2

I have a pretty basic script that scrapes a website for data. It then does some processing on those URL's to extract the data. I am using the following:

use Guzzle\Http\Client;
use Guzzle\Plugin\Cookie\CookiePlugin;
use Guzzle\Plugin\Cookie\CookieJar\ArrayCookieJar;
use Symfony\Component\DomCrawler\Crawler;

I'm unable to post the code because it's proprietary. The company I am working for would fire me if I did.

I have one Guzzle Client in the script. I reuse this object for the HTTP requests.

$client = new Client();  

I use DomCrawler to scrape the needed data from the page. I loop through a long list of URL's, scraping the data from each one.

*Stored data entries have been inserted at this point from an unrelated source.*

First-principles data

At the r2SCAN+rVV10 level, La0.57Ta0.37Ba0.06O1.84 glass (remark: a learned potential made the glass; this method failed its lab check; its conductivities tend to be low) shows an Allen–Feldman thermal conductivity κAF at T = 600 K of 0.765 W/m-K.
At the r2SCAN+rVV10 level, Sn0.51In0.23Hf0.17Zn0.09O1.8 glass (remark: a learned potential made the glass; this method failed its lab check; its conductivities tend to be low) shows an Allen–Feldman thermal conductivity κAF at T = 600 K of 0.919 W/m-K.
At the r2SCAN+rVV10 level, amorphous Ta63La37 oxide (remark: a learned potential made the glass; this method failed its lab check; its conductivities tend to be low) shows an Allen–Feldman thermal conductivity κAF at T = 600 K of 0.776 W/m-K.
According to r2SCAN+rVV10, Al0.55Si0.45O1.72 glass (remark: a learned potential made the glass; this method failed its lab check; its conductivities tend to be low) has an Allen–Feldman thermal conductivity κAF at T = 600 K of 1.30 W/m-K.
At the r2SCAN+rVV10 level, ZnGaInOx glass (Zn:Ga:In = 38:37:25) (remark: a learned potential made the glass; this method failed its lab check; its conductivities tend to be low) shows an Allen–Feldman thermal conductivity κAF at T = 100 K of 0.455 W/m-K, an Allen–Feldman thermal conductivity κAF at T = 150 K of 0.586 W/m-K, an Allen–Feldman thermal conductivity κAF at T = 200 K of 0.672 W/m-K, an Allen–Feldman thermal conductivity κAF at T = 250 K of 0.731 W/m-K, an Allen–Feldman thermal conductivity κAF at T = 400 K of 0.820 W/m-K and an Allen–Feldman thermal conductivity κAF at T = 500 K of 0.847 W/m-K.
At the r2SCAN+rVV10 level, Ti0.61Si0.39Ox glass (remark: a learned potential made the glass; this method failed its lab check; its conductivities tend to be low) shows an Allen–Feldman thermal conductivity κAF at T = 100 K of 0.468 W/m-K, an Allen–Feldman thermal conductivity κAF at T = 150 K of 0.655 W/m-K, an Allen–Feldman thermal conductivity κAF at T = 200 K of 0.788 W/m-K, an Allen–Feldman thermal conductivity κAF at T = 250 K of 0.887 W/m-K, an Allen–Feldman thermal conductivity κAF at T = 400 K of 1.06 W/m-K and an Allen–Feldman thermal conductivity κAF at T = 500 K of 1.12 W/m-K.
According to r2SCAN+rVV10, amorphous Ge28Sn8Te64 (remark: a learned potential made the glass; this method failed its lab check; its conductivities tend to be low) has an Allen–Feldman thermal conductivity κAF at T = 100 K of 0.142 W/m-K, an Allen–Feldman thermal conductivity κAF at T = 150 K of 0.147 W/m-K, an Allen–Feldman thermal conductivity κAF at T = 200 K of 0.149 W/m-K, an Allen–Feldman thermal conductivity κAF at T = 250 K of 0.150 W/m-K, an Allen–Feldman thermal conductivity κAF at T = 400 K of 0.151 W/m-K and an Allen–Feldman thermal conductivity κAF at T = 500 K of 0.151 W/m-K.
According to r2SCAN+rVV10, amorphous Sb60S40 (remark: a learned potential made the glass; this method failed its lab check; its conductivities tend to be low) has an Allen–Feldman thermal conductivity κAF at T = 600 K of 0.179 W/m-K.
According to r2SCAN+rVV10, Al0.53Ge0.36Sr0.11O1.62 glass (remark: a learned potential made the glass; this method failed its lab check; its conductivities tend to be low) has an Allen–Feldman thermal conductivity κAF at T = 600 K of 1.02 W/m-K.
According to r2SCAN+rVV10, amorphous Al66Zr34 oxide (remark: a learned potential made the glass; this method failed its lab check; its conductivities tend to be low) has an Allen–Feldman thermal conductivity κAF at T = 100 K of 0.464 W/m-K, an Allen–Feldman thermal conductivity κAF at T = 150 K of 0.711 W/m-K, an Allen–Feldman thermal conductivity κAF at T = 200 K of 0.902 W/m-K, an Allen–Feldman thermal conductivity κAF at T = 250 K of 1.04 W/m-K, an Allen–Feldman thermal conductivity κAF at T = 400 K of 1.28 W/m-K and an Allen–Feldman thermal conductivity κAF at T = 500 K of 1.36 W/m-K.
According to r2SCAN+rVV10, amorphous Si20Te80 (remark: a learned potential made the glass; this method failed its lab check; its conductivities tend to be low) has an Allen–Feldman thermal conductivity κAF at T = 600 K of 0.113 W/m-K.
According to r2SCAN+rVV10, Si-N glass (6 at.% N, balance Si, 2.399 g/cc) (remark: a learned potential made the glass; this method failed its lab check; its conductivities tend to be low) has an Allen–Feldman thermal conductivity κAF at T = 100 K of 0.460 W/m-K, an Allen–Feldman thermal conductivity κAF at T = 150 K of 0.611 W/m-K, an Allen–Feldman thermal conductivity κAF at T = 200 K of 0.697 W/m-K, an Allen–Feldman thermal conductivity κAF at T = 250 K of 0.748 W/m-K, an Allen–Feldman thermal conductivity κAF at T = 400 K of 0.815 W/m-K and an Allen–Feldman thermal conductivity κAF at T = 500 K of 0.832 W/m-K.
At the r2SCAN+rVV10 level, Se0.41As0.33Sb0.26 glass (remark: a learned potential made the glass; this method failed its lab check; its conductivities tend to be low) shows an Allen–Feldman thermal conductivity κAF at T = 100 K of 0.141 W/m-K, an Allen–Feldman thermal conductivity κAF at T = 150 K of 0.149 W/m-K, an Allen–Feldman thermal conductivity κAF at T = 200 K of 0.152 W/m-K, an Allen–Feldman thermal conductivity κAF at T = 250 K of 0.154 W/m-K, an Allen–Feldman thermal conductivity κAF at T = 400 K of 0.156 W/m-K and an Allen–Feldman thermal conductivity κAF at T = 500 K of 0.156 W/m-K.
According to r2SCAN+rVV10, amorphous Nb58Si42 oxide (remark: a learned potential made the glass; the cells have voids; this method failed its lab check; its conductivities tend to be low) has an Allen–Feldman thermal conductivity κAF at T = 100 K of 0.371 W/m-K, an Allen–Feldman thermal conductivity κAF at T = 150 K of 0.495 W/m-K, an Allen–Feldman thermal conductivity κAF at T = 200 K of 0.581 W/m-K, an Allen–Feldman thermal conductivity κAF at T = 250 K of 0.645 W/m-K, an Allen–Feldman thermal conductivity κAF at T = 400 K of 0.760 W/m-K and an Allen–Feldman thermal conductivity κAF at T = 500 K of 0.801 W/m-K.
At the r2SCAN+rVV10 level, Y0.76Zr0.17Si0.07Ox glass (remark: a learned potential made the glass; this method failed its lab check; its conductivities tend to be low) shows an Allen–Feldman thermal conductivity κAF at T = 100 K of 0.488 W/m-K, an Allen–Feldman thermal conductivity κAF at T = 150 K of 0.668 W/m-K, an Allen–Feldman thermal conductivity κAF at T = 200 K of 0.787 W/m-K, an Allen–Feldman thermal conductivity κAF at T = 250 K of 0.865 W/m-K, an Allen–Feldman thermal conductivity κAF at T = 400 K of 0.978 W/m-K and an Allen–Feldman thermal conductivity κAF at T = 500 K of 1.01 W/m-K.
According to r2SCAN+rVV10, amorphous Ge45Sb11Se29Te15 (remark: a learned potential made the glass; this method failed its lab check; its conductivities tend to be low) has an Allen–Feldman thermal conductivity κAF at T = 600 K of 0.186 W/m-K.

I get to about the 50th URL and notice that the memory is exhausted at 32MB. Rather than increase the memory limit I'd like to actually find out what's causing this.

Is there any way to force PHP to clear the memory of a Crawler object? And how can I track the memory usage to see where the memory is being used?

Update

I decided to print out the memory usage using:

memory_get_usage(true)

... within the loop before and after processing on the data. It seems the memory seems to increment constantly and never seems to go down.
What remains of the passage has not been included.